# [What is needed]
Only a number is wanted here: the number of lines of the data that include "assumed".

Stored items
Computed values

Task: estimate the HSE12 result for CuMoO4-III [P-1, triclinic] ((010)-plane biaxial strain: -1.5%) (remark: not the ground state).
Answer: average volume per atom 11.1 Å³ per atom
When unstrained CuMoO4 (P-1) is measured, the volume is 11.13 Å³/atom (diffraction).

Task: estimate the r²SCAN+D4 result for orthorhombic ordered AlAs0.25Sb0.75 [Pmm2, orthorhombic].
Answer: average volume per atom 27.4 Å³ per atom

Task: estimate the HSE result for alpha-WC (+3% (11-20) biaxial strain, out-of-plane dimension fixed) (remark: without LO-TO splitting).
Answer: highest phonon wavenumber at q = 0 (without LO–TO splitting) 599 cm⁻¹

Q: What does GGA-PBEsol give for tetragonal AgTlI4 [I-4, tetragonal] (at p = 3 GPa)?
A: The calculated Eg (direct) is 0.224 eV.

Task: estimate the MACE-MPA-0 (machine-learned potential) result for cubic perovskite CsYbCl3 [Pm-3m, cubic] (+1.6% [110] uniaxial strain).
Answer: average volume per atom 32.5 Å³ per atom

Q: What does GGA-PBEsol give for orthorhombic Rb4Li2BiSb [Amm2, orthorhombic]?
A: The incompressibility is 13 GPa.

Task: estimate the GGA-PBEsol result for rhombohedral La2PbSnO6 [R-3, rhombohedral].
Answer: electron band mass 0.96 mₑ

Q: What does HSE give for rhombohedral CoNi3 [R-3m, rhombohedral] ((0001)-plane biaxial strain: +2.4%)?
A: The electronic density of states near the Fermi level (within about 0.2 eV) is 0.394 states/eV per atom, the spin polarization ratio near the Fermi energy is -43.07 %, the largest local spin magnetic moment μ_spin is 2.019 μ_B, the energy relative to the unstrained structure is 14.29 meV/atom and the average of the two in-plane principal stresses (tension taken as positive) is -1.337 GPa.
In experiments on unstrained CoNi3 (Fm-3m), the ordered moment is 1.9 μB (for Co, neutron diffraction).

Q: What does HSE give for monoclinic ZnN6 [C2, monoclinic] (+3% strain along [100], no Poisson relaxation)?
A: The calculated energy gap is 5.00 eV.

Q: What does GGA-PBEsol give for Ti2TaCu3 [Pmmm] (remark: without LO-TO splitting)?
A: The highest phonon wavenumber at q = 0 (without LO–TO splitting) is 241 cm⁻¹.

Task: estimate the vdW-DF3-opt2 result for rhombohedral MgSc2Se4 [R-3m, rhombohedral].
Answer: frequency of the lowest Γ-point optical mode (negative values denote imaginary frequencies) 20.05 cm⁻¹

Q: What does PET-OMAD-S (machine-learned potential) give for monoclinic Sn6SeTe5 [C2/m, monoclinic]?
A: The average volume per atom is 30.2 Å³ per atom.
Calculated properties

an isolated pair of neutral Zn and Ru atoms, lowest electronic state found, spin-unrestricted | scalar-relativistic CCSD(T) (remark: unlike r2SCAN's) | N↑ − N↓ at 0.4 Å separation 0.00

==

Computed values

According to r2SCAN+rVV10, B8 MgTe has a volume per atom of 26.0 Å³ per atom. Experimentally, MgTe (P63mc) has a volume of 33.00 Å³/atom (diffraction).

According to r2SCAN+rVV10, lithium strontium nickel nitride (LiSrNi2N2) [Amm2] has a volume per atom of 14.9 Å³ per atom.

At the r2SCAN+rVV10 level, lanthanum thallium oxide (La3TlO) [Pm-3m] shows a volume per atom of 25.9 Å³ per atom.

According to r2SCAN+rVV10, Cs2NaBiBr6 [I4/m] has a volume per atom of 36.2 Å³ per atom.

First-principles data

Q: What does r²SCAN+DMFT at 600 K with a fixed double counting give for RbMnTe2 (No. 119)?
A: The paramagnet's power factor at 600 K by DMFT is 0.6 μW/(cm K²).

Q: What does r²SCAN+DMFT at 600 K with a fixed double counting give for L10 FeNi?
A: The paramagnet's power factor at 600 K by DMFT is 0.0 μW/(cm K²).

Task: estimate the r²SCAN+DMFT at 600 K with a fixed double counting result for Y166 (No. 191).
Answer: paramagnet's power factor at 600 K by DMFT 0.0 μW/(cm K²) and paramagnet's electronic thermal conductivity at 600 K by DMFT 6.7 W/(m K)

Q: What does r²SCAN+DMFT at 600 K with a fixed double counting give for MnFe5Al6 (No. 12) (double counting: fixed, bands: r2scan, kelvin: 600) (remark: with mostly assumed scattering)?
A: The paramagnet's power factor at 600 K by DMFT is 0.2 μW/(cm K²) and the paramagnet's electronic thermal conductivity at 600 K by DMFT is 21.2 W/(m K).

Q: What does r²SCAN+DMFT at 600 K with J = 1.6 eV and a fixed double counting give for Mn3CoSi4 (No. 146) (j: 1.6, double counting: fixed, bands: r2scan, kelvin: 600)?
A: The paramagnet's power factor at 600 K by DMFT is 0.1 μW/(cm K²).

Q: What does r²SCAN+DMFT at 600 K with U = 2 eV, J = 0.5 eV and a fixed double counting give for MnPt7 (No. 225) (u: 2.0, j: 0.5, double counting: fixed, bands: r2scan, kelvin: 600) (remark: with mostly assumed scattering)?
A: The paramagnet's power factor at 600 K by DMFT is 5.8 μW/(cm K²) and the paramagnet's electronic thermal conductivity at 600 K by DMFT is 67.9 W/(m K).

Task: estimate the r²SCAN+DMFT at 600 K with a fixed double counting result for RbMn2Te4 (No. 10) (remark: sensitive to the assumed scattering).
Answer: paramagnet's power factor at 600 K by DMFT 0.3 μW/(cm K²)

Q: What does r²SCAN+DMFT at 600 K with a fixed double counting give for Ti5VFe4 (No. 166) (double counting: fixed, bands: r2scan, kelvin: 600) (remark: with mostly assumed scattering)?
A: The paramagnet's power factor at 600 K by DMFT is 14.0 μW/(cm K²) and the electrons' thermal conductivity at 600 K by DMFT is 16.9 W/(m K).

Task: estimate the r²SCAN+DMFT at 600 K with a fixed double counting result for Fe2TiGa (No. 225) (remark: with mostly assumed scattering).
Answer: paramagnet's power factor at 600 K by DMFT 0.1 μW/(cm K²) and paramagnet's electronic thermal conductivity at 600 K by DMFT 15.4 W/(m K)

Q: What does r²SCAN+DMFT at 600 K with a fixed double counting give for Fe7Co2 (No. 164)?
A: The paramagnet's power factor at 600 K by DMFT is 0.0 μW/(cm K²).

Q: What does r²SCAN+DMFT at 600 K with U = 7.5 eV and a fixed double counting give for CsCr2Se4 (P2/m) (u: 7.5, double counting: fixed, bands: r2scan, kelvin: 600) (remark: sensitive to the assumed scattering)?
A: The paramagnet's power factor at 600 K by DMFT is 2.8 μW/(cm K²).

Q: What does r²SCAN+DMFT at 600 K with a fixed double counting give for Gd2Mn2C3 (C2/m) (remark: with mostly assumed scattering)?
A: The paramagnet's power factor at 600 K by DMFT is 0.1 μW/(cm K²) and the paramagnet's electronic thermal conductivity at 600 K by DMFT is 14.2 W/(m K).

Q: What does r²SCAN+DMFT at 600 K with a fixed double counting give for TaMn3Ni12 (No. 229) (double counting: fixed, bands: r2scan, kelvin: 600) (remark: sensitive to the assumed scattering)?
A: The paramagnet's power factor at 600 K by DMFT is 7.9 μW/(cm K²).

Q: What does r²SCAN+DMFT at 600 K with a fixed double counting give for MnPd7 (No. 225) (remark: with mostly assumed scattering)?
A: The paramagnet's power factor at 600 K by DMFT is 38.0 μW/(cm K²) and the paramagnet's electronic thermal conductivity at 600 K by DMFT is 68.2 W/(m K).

# [Reply]
9